### What is being asked
Print the listing exactly.

** Collected data follows **

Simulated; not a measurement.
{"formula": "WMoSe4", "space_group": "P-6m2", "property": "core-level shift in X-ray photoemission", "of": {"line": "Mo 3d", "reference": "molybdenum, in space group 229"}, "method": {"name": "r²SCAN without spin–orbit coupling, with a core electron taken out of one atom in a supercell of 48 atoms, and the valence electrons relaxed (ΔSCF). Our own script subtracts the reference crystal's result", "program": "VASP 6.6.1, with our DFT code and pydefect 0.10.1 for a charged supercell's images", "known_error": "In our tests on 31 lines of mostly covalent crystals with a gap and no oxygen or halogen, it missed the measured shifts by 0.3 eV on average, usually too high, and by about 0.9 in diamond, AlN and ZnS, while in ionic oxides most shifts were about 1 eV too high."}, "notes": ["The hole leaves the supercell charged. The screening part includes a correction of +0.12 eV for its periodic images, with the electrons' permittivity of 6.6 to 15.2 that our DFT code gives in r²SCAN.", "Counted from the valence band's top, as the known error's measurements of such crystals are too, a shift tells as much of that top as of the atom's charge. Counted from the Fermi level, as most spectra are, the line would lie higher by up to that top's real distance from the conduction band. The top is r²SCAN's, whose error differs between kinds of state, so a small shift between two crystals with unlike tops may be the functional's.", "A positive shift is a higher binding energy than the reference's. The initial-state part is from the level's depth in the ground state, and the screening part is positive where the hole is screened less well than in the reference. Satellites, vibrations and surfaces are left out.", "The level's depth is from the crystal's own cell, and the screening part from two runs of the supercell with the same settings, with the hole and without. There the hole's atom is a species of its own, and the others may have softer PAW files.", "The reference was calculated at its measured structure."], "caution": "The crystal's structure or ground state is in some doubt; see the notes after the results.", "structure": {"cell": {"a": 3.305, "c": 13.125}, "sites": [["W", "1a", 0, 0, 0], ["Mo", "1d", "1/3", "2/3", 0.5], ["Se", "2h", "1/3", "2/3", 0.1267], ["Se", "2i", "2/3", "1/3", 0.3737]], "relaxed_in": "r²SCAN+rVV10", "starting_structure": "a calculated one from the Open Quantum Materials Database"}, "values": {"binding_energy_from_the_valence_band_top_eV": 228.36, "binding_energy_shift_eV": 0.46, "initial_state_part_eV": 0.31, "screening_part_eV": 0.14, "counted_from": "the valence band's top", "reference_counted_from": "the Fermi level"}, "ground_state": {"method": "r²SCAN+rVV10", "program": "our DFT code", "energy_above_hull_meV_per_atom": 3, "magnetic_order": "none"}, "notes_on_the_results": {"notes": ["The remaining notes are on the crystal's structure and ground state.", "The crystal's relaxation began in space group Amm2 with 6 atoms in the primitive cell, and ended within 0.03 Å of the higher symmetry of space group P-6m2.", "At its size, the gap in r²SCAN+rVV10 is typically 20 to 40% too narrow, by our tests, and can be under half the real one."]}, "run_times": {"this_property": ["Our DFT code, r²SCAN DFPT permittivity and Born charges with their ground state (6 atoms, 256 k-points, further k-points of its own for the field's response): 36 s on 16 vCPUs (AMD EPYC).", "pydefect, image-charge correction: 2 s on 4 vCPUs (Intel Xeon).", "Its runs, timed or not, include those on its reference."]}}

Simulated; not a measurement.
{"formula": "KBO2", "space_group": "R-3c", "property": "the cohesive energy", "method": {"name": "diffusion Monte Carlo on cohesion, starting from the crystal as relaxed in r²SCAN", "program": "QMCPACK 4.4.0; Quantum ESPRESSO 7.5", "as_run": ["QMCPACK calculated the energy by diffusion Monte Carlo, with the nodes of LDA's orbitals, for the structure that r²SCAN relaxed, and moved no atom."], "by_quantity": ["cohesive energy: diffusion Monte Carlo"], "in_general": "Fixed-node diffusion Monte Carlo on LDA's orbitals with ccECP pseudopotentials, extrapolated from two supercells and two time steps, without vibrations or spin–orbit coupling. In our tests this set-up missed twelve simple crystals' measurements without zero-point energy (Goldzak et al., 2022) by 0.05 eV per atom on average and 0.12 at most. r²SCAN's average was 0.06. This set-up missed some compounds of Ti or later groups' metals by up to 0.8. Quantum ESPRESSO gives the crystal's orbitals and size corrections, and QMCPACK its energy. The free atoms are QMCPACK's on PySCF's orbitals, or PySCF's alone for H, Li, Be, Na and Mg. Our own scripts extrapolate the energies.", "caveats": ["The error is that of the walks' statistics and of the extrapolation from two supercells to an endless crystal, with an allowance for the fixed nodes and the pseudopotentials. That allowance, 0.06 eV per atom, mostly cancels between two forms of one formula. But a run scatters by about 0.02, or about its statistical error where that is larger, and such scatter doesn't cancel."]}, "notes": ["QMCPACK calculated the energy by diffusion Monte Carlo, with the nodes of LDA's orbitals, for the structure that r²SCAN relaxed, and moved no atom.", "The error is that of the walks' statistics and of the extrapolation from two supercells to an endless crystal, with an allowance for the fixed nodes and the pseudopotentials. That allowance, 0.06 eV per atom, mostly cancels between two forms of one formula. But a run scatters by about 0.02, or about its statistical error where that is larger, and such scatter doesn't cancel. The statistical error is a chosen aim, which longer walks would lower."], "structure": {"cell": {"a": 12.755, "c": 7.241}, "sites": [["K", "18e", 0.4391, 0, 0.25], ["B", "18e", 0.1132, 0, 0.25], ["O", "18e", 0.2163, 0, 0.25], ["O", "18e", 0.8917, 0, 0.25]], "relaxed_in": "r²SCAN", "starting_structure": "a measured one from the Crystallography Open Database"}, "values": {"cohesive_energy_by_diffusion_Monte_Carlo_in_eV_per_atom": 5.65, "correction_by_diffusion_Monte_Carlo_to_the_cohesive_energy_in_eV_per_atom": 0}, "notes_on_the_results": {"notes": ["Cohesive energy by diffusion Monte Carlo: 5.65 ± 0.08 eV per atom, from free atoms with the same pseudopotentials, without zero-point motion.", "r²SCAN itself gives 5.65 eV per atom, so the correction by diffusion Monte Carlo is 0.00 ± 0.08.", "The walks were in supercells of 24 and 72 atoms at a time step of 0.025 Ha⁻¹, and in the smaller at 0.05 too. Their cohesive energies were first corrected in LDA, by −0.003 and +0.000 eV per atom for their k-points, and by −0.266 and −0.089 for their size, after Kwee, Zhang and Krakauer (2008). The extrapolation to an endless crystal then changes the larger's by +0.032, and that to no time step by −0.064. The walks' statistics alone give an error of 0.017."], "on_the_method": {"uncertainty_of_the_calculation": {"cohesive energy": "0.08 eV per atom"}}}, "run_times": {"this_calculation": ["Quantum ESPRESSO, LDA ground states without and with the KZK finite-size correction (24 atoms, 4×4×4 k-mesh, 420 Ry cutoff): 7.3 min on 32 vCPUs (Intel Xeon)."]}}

** End of Collected data **

### Worked solution
Simulated; not a measurement.
{"formula": "WMoSe4", "space_group": "P-6m2", "property": "core-level shift in X-ray photoemission", "of": {"line": "Mo 3d", "reference": "molybdenum, in space group 229"}, "method": {"name": "r²SCAN without spin–orbit coupling, with a core electron taken out of one atom in a supercell of 48 atoms, and the valence electrons relaxed (ΔSCF). Our own script subtracts the reference crystal's result", "program": "VASP 6.6.1, with our DFT code and pydefect 0.10.1 for a charged supercell's images", "known_error": "In our tests on 31 lines of mostly covalent crystals with a gap and no oxygen or halogen, it missed the measured shifts by 0.3 eV on average, usually too high, and by about 0.9 in diamond, AlN and ZnS, while in ionic oxides most shifts were about 1 eV too high."}, "notes": ["The hole leaves the supercell charged. The screening part includes a correction of +0.12 eV for its periodic images, with the electrons' permittivity of 6.6 to 15.2 that our DFT code gives in r²SCAN.", "Counted from the valence band's top, as the known error's measurements of such crystals are too, a shift tells as much of that top as of the atom's charge. Counted from the Fermi level, as most spectra are, the line would lie higher by up to that top's real distance from the conduction band. The top is r²SCAN's, whose error differs between kinds of state, so a small shift between two crystals with unlike tops may be the functional's.", "A positive shift is a higher binding energy than the reference's. The initial-state part is from the level's depth in the ground state, and the screening part is positive where the hole is screened less well than in the reference. Satellites, vibrations and surfaces are left out.", "The level's depth is from the crystal's own cell, and the screening part from two runs of the supercell with the same settings, with the hole and without. There the hole's atom is a species of its own, and the others may have softer PAW files.", "The reference was calculated at its measured structure."], "caution": "The crystal's structure or ground state is in some doubt; see the notes after the results.", "structure": {"cell": {"a": 3.305, "c": 13.125}, "sites": [["W", "1a", 0, 0, 0], ["Mo", "1d", "1/3", "2/3", 0.5], ["Se", "2h", "1/3", "2/3", 0.1267], ["Se", "2i", "2/3", "1/3", 0.3737]], "relaxed_in": "r²SCAN+rVV10", "starting_structure": "a calculated one from the Open Quantum Materials Database"}, "values": {"binding_energy_from_the_valence_band_top_eV": 228.36, "binding_energy_shift_eV": 0.46, "initial_state_part_eV": 0.31, "screening_part_eV": 0.14, "counted_from": "the valence band's top", "reference_counted_from": "the Fermi level"}, "ground_state": {"method": "r²SCAN+rVV10", "program": "our DFT code", "energy_above_hull_meV_per_atom": 3, "magnetic_order": "none"}, "notes_on_the_results": {"notes": ["The remaining notes are on the crystal's structure and ground state.", "The crystal's relaxation began in space group Amm2 with 6 atoms in the primitive cell, and ended within 0.03 Å of the higher symmetry of space group P-6m2.", "At its size, the gap in r²SCAN+rVV10 is typically 20 to 40% too narrow, by our tests, and can be under half the real one."]}, "run_times": {"this_property": ["Our DFT code, r²SCAN DFPT permittivity and Born charges with their ground state (6 atoms, 256 k-points, further k-points of its own for the field's response): 36 s on 16 vCPUs (AMD EPYC).", "pydefect, image-charge correction: 2 s on 4 vCPUs (Intel Xeon).", "Its runs, timed or not, include those on its reference."]}}

Simulated; not a measurement.
{"formula": "KBO2", "space_group": "R-3c", "property": "the cohesive energy", "method": {"name": "diffusion Monte Carlo on cohesion, starting from the crystal as relaxed in r²SCAN", "program": "QMCPACK 4.4.0; Quantum ESPRESSO 7.5", "as_run": ["QMCPACK calculated the energy by diffusion Monte Carlo, with the nodes of LDA's orbitals, for the structure that r²SCAN relaxed, and moved no atom."], "by_quantity": ["cohesive energy: diffusion Monte Carlo"], "in_general": "Fixed-node diffusion Monte Carlo on LDA's orbitals with ccECP pseudopotentials, extrapolated from two supercells and two time steps, without vibrations or spin–orbit coupling. In our tests this set-up missed twelve simple crystals' measurements without zero-point energy (Goldzak et al., 2022) by 0.05 eV per atom on average and 0.12 at most. r²SCAN's average was 0.06. This set-up missed some compounds of Ti or later groups' metals by up to 0.8. Quantum ESPRESSO gives the crystal's orbitals and size corrections, and QMCPACK its energy. The free atoms are QMCPACK's on PySCF's orbitals, or PySCF's alone for H, Li, Be, Na and Mg. Our own scripts extrapolate the energies.", "caveats": ["The error is that of the walks' statistics and of the extrapolation from two supercells to an endless crystal, with an allowance for the fixed nodes and the pseudopotentials. That allowance, 0.06 eV per atom, mostly cancels between two forms of one formula. But a run scatters by about 0.02, or about its statistical error where that is larger, and such scatter doesn't cancel."]}, "notes": ["QMCPACK calculated the energy by diffusion Monte Carlo, with the nodes of LDA's orbitals, for the structure that r²SCAN relaxed, and moved no atom.", "The error is that of the walks' statistics and of the extrapolation from two supercells to an endless crystal, with an allowance for the fixed nodes and the pseudopotentials. That allowance, 0.06 eV per atom, mostly cancels between two forms of one formula. But a run scatters by about 0.02, or about its statistical error where that is larger, and such scatter doesn't cancel. The statistical error is a chosen aim, which longer walks would lower."], "structure": {"cell": {"a": 12.755, "c": 7.241}, "sites": [["K", "18e", 0.4391, 0, 0.25], ["B", "18e", 0.1132, 0, 0.25], ["O", "18e", 0.2163, 0, 0.25], ["O", "18e", 0.8917, 0, 0.25]], "relaxed_in": "r²SCAN", "starting_structure": "a measured one from the Crystallography Open Database"}, "values": {"cohesive_energy_by_diffusion_Monte_Carlo_in_eV_per_atom": 5.65, "correction_by_diffusion_Monte_Carlo_to_the_cohesive_energy_in_eV_per_atom": 0}, "notes_on_the_results": {"notes": ["Cohesive energy by diffusion Monte Carlo: 5.65 ± 0.08 eV per atom, from free atoms with the same pseudopotentials, without zero-point motion.", "r²SCAN itself gives 5.65 eV per atom, so the correction by diffusion Monte Carlo is 0.00 ± 0.08.", "The walks were in supercells of 24 and 72 atoms at a time step of 0.025 Ha⁻¹, and in the smaller at 0.05 too. Their cohesive energies were first corrected in LDA, by −0.003 and +0.000 eV per atom for their k-points, and by −0.266 and −0.089 for their size, after Kwee, Zhang and Krakauer (2008). The extrapolation to an endless crystal then changes the larger's by +0.032, and that to no time step by −0.064. The walks' statistics alone give an error of 0.017."], "on_the_method": {"uncertainty_of_the_calculation": {"cohesive energy": "0.08 eV per atom"}}}, "run_times": {"this_calculation": ["Quantum ESPRESSO, LDA ground states without and with the KZK finite-size correction (24 atoms, 4×4×4 k-mesh, 420 Ry cutoff): 7.3 min on 32 vCPUs (Intel Xeon)."]}}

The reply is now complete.